Neural Network Lab

Neural Network Data Normalization and Encoding

James McCaffrey explains how to normalize and encode neural network data from a developer's point of view.

A topic that's often very confusing for beginners when using neural networks is data normalization and encoding. Because neural networks work internally with numeric data, binary data (such as sex, which can be male or female) and categorical data (such as a community, which can be suburban, city or rural) must be encoded in numeric form. Additionally, experience has shown that in most cases numeric data, such as a person's age, should be normalized. There are many references that discuss the theory of normalization and encoding, but few that provide practical guidance and even fewer that provide code-implementation examples. This article explains how to normalize and encode neural network data from a developer's point of view. The process is conceptually simple but surprisingly difficult to implement.

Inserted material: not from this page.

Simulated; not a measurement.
{"formula": "MgTe", "space_group": "P6_3mc", "property": "point defect", "of": {"defect": "Te vacancy"}, "method": {"name": "DD-RSH-CAM supercell at one k-point, with the atoms held where r²SCAN+rVV10 left them after a search in PBEsol, and corrected for its size", "program": "VASP 6.6.1, with our DFT code for the band gap and the permittivities, and pydefect 0.10.1 for the correction", "known_error": "Seven anion vacancies' levels were 0.2 eV from measured ones on average."}, "notes": ["Charges from +2 to −4 were calculated, in a supercell of 48 atoms whose images lie 11.8 Å apart. There, at one mean-value k-point, away from Γ, VASP relaxed 20 defect structures with PBEsol, and then, with r²SCAN+rVV10, the best at each charge that the defect held. A relaxation stops, often at its first step in the second functional, once it is predicted to gain under 4 meV more in the first or 8 meV in the second, and that gain is counted. One that runs out of steps may have up to 50 meV left. The size correction (after Kumagai and Oba) uses a static permittivity of 7.1 to 7.5 by axis.", "VASP then ran DD-RSH-CAM on six of the defect's structures and on the perfect cell, with the atoms held. Those are the states that were stable in r²SCAN or might become so, and the hybrid hasn't tested any other charge. The valence-band top is the perfect cell's highest level, moved by r²SCAN's step from its k-point to the true top, and the gap of 4.1 eV is DD-RSH-CAM's by our DFT code. These values leave out spin–orbit coupling, which narrows the ground state's gap by 0.26 eV. DD-RSH-CAM's share of exact exchange falls from 100% at short range to 20% at long range, which is the inverse of the crystal's electronic permittivity, and is half way between at 0.4 Å.", "Only the nearest neighbours are listed, so longer bonds may be left out.", "The remaining notes are on the crystal's structure and ground state.", "The gap in r²SCAN+rVV10 is typically 20 to 30% too narrow, by our tests.", "With spin–orbit coupling a gap in r²SCAN+rVV10 is usually too narrow, so it needn't be nearer the real one than the gap without."], "structure": {"cell": {"a": 4.559, "c": 7.426}, "sites": [["Mg", "2b", "1/3", "2/3", 0], ["Te", "2b", "1/3", "2/3", 0.3762]], "relaxed_in": "r²SCAN+rVV10", "starting_structure": "a measured one from the Crystallography Open Database"}, "values": {"host_band_gap_eV": 4.08, "stable_charges": [2, 0, -1, -2], "transition_levels": [{"charges": "+2/0", "above_valence_band_eV": 2.22, "below_conduction_band_eV": 1.86}, {"charges": "0/-1", "above_valence_band_eV": 3.32, "below_conduction_band_eV": 0.75}, {"charges": "-1/-2", "above_valence_band_eV": 3.7, "below_conduction_band_eV": 0.38}]}, "ground_state": {"method": "r²SCAN+rVV10", "program": "our DFT code", "energy_above_hull_meV_per_atom": 0, "magnetic_order": "none"}, "notes_on_the_results": {"notes": ["As the Fermi level rises through the gap, the defect's charge goes from +2 to 0, then −1, then −2. (+2/0) lies 2.22 eV above the valence-band top and 1.86 eV below the conduction-band bottom. It takes more than one electron at once (negative U), and there the charge +1 lies 0.19 eV higher. (0/−1) lies 3.32 eV above the valence-band top and 0.75 eV below the conduction-band bottom. (−1/−2) lies 3.70 eV above the valence-band top and 0.38 eV below the conduction-band bottom.", "Counting from the valence-band top, the study from r²SCAN+rVV10's energies, in HSE06's gap of 3.4 eV, has (+2/0) at 1.68 eV; (0/−1) at 2.83 eV. That puts (+2/0) 1.69 eV and (0/−1) 0.54 eV below HSE06's conduction-band bottom.", "At a charge of +2, one Mg atom nearby moves 1.4 Å away from the site, and then has 4 Te at 2.74 to 3.12 Å, while 2 other Mg atoms move 0.7 Å away from the site. At a charge of 0, one Mg atom nearby moves 1.3 Å away from the site, and then has 4 Te at 2.74 to 3.11 Å, while one other Mg atom moves 0.7 Å towards the site. At a charge of −1, with one unpaired electron and 58% of the atoms' spin on four Mg and one Te, its 4 nearest Mg (at first 2.79 Å away) move by 0.5 to 0.7 Å inwards. At a charge of −2, its 4 nearest Mg (at first 2.79 Å away) move by 0.5 to 0.7 Å inwards."]}, "run_times": {"this_property": ["Our DFT code, r²SCAN DFPT permittivity and Born charges with their ground state (4 atoms, 75 k-points, 600-point k-mesh for the field's response in a reduced basis): 2.5 min on 4 vCPUs (Intel Xeon).", "Our DFT code, RPA@r²SCAN dielectric matrix at one q-point with its ground state (4 atoms, 2×2×2 k-mesh, 1,200 empty bands, 150 eV screening cutoff): 8 s on 16 vCPUs (AMD EPYC).", "Our DFT code, DD-RSH-CAM single point (4 atoms, 48 k-points): 7 s on 16 vCPUs (AMD EPYC).", "Our DFT code, DD-RSH-CAM's screened stand-in single point with band energies (4 atoms, 48 k-points, bands at 3 k-points): 31 s on 16 vCPUs (Intel Xeon).", "Our DFT code, r²SCAN single point, 2 runs (4 atoms): 2 s (75 k-points) and 3 s (320 k-points) on 4 vCPUs (AMD EPYC).", "Our DFT code, r²SCAN single point with band energies, 3 runs (4 atoms): from 2 s (75 k-points, bands at 3 k-points) to 5 s (75 k-points, bands at 60 k-points) on 4 vCPUs (AMD EPYC), summing to 10 s.", "Our DFT code, HSE06 single point with band energies (4 atoms, 48 k-points, bands at 3 k-points): 14 s on 16 vCPUs (Intel Xeon).", "Our DFT code, r²SCAN DFPT Γ-point phonons, permittivity and Born charges with their ground state (4 atoms, 75 k-points, 600-point k-mesh for the field's response in a reduced basis): 68 s on 4 vCPUs (AMD EPYC).", "pydefect, finite-size charge corrections, 27 runs: 2 to 3 s each on 4 vCPUs, summing to 56 s.", "Its runs, timed or not, include those on the perfect crystal, and the semilocal search for the defect's structures."]}}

The best way to see where this article is headed is to take a look at the screenshot of a demo program in Figure 1. The demo program starts with six lines of raw data that's intended to be fed to a neural network. Each line represents a person. The raw data is:

male 60000.00 suburban 54 republican 
female 24000.00 city 28 democrat
male 30000.00 rural 31 libertarian
female 30000.00 suburban 48 republican
female 18000.00 city 22 democrat
male 56000.00 rural 39 other
[Click on image for larger view.] Figure 1. The normalization and encoding demo.

The first field is the person's sex, the second is annual income in dollars, the third is community type, and the fourth is age. The fifth field is the person's political affiliation. The idea is to create a neural network model that uses the first four variables to predict a person's political affiliation. The first variables are called the independent, or x, variables. The variable to predict is called the dependent, or y, variable.

When using neural networks, raw data is usually binary (two possible values), categorical (three or more possible values) or numeric. In the demo, sex is identified as binary, income as numeric, community as categorical, and age as numeric. The dependent variable, political affiliation, is tagged as categorical.

The demo program breaks the raw data down into individual fields and stores each value in a string matrix. Next, the program scans the tokenized data to determine all the distinct binary and categorical values. Then the program scans the tokenized data and computes the means (mathematical averages) and standard deviations of the numeric data (income and age). Next, the demo program iterates through each of the six data lines and encodes binary and categorical data, and normalizes numeric data. The demo finishes by displaying the final, normalized and encoded data, which can be used by a neural network to predict political affiliation from sex, income, community type and age.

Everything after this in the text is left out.